EXERCISE TASKS
A – According to the cooking tips, for how many seconds should butter that is too hard for creaming be held in a dish over a flame?
B – From the cooking tips, list every tip label (the words before the first colon in a bullet) that begins with the letter C.

Translate

Total Pageviews

Tuesday, November 18, 2008

COOKING TIPS

  • The Food Vine's Cooking Tips
  • Anchovy fillets: add half to one fillet to a jus for a meaty flavour. If you have no fish stock, add an anchovy fillet to water.
  • Alligators: come in various sizes and are a great kitchen instrument for minute cutting - taking the pain away.
  • Almond Oil: is perfect to use for moulds - prevents sticking and is tasteless.
  • Bain Marie: always use boiling water and place a folded tea-towel on the bottom of the pan.
  • Butter: If your butter is too hard for creaming hold it in a dish over a flame for 30 seconds then use your hand to work in the sugar - your hand is hot too and helps the softening process.
  • Beurre Blanc: If it splits add a little cream and bring up to the boil and whisk in.
  • Crème Anglaise: let the milk almost boil then pour it onto the eggs on the side so it thickens straight away. Return eggs and milk to the pot and stir briefly – it’s ready!
  • Croutons: Add to soups that contain no fat; they give it some! Add a little parmesan to your almost cooked croutons for a great flavour!
  • ChillingPlates: Wrap plates in cling film and place in fridge. The wrap prevents moisture on the plates so no last minute wiping.
  • Chocolate for dessert: Serve with a fortified wine like Muscat or Toquay.
  • Is chicken cooked?: Rotate a leg or check the juices run clear.
  • Carrots to line a terrine: After slicing blanch briefly to make them more pliable.

DATA
{"formula": "Na4Li2MnCl8", "sg": "I4/mmm", "xc": "MACE-MPA-0 (machine-learned potential)", "average volume per atom [Å^3/atom]": 22.6}
{"formula": "zinc-blende gallium(III) phosphide", "experimental value": "volume = 20.24 Å³/atom (diffraction)", "xc": "PBEsol", "average volume per atom [Å^3/atom]": 20.1}
{"formula": "Sc5InN6 (scandium indium nitride)", "sg": "C2/m", "xc": "PBE", "average volume per atom [Å^3/atom]": 11.8}
{"formula": "BaSrCuO3 (barium strontium copper oxide)", "sg": "Imm2", "xc": "SevenNet-0 (machine-learned potential)", "average volume per atom [Å^3/atom]": 16.3}
{"formula": "In2GaAl3Sb6 (indium gallium aluminum antimonide)", "sg": "C2", "xc": "PET-OMat-S+D3(BJ) (machine-learned potential)", "average volume per atom [Å^3/atom]": 30.9}
{"formula": "Sr3P4 (strontium phosphide)", "sg": "Fdd2", "experimental value": "volume = 25.90 Å³/atom (diffraction)", "xc": "r2SCAN", "average volume per atom [Å^3/atom]": 26.1}
{"formula": "GaAlO3 (gallium aluminum oxide)", "sg": "Cm", "xc": "PBEsol", "average volume per atom [Å^3/atom]": 10.0}
{"formula": "zircon (ZrSiO4)", "experimental value": "volume = 10.94 Å³/atom (diffraction)", "xc": "PBEsol", "average volume per atom [Å^3/atom]": 10.9}
{"formula": "K4NiPdAs4 (potassium nickel palladium arsenide)", "sg": "C2/m", "xc": "PBE", "average volume per atom [Å^3/atom]": 28.3}
{"formula": "ordered W0.5Mo0.5Te2", "sg": "Pmn21", "xc": "PBE+D3(BJ)", "average volume per atom [Å^3/atom]": 24.5}
{"formula": "ordered Ga0.4Al0.6Sb", "sg": "Imm2", "xc": "PET-OMat-S (machine-learned potential)", "average volume per atom [Å^3/atom]": 30.2}
{"formula": "intermetallic AuCuAl4", "sg": "I422", "xc": "PET-OMat-S (machine-learned potential)", "average volume per atom [Å^3/atom]": 16.3}
{"formula": "AuPb4", "sg": "Ccce", "xc": "PBEsol", "average volume per atom [Å^3/atom]": 28.2}
{"formula": "Mo3Se5Te", "sg": "Cm", "xc": "rev-vdW-DF2", "average volume per atom [Å^3/atom]": 21.5}
{"formula": "BiSbBr6", "sg": "C2", "xc": "SevenNet-0+D3(BJ) (machine-learned potential)", "average volume per atom [Å^3/atom]": 33.7}
{"formula": "Mg3CdS4", "sg": "Pm-3m", "xc": "PET-OMat-S (machine-learned potential)", "average volume per atom [Å^3/atom]": 18.7}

ANSWERS TO THE TASKS
A – 30 seconds

B – Crème Anglaise; Croutons; ChillingPlates; Chocolate for dessert; Carrots to line a terrine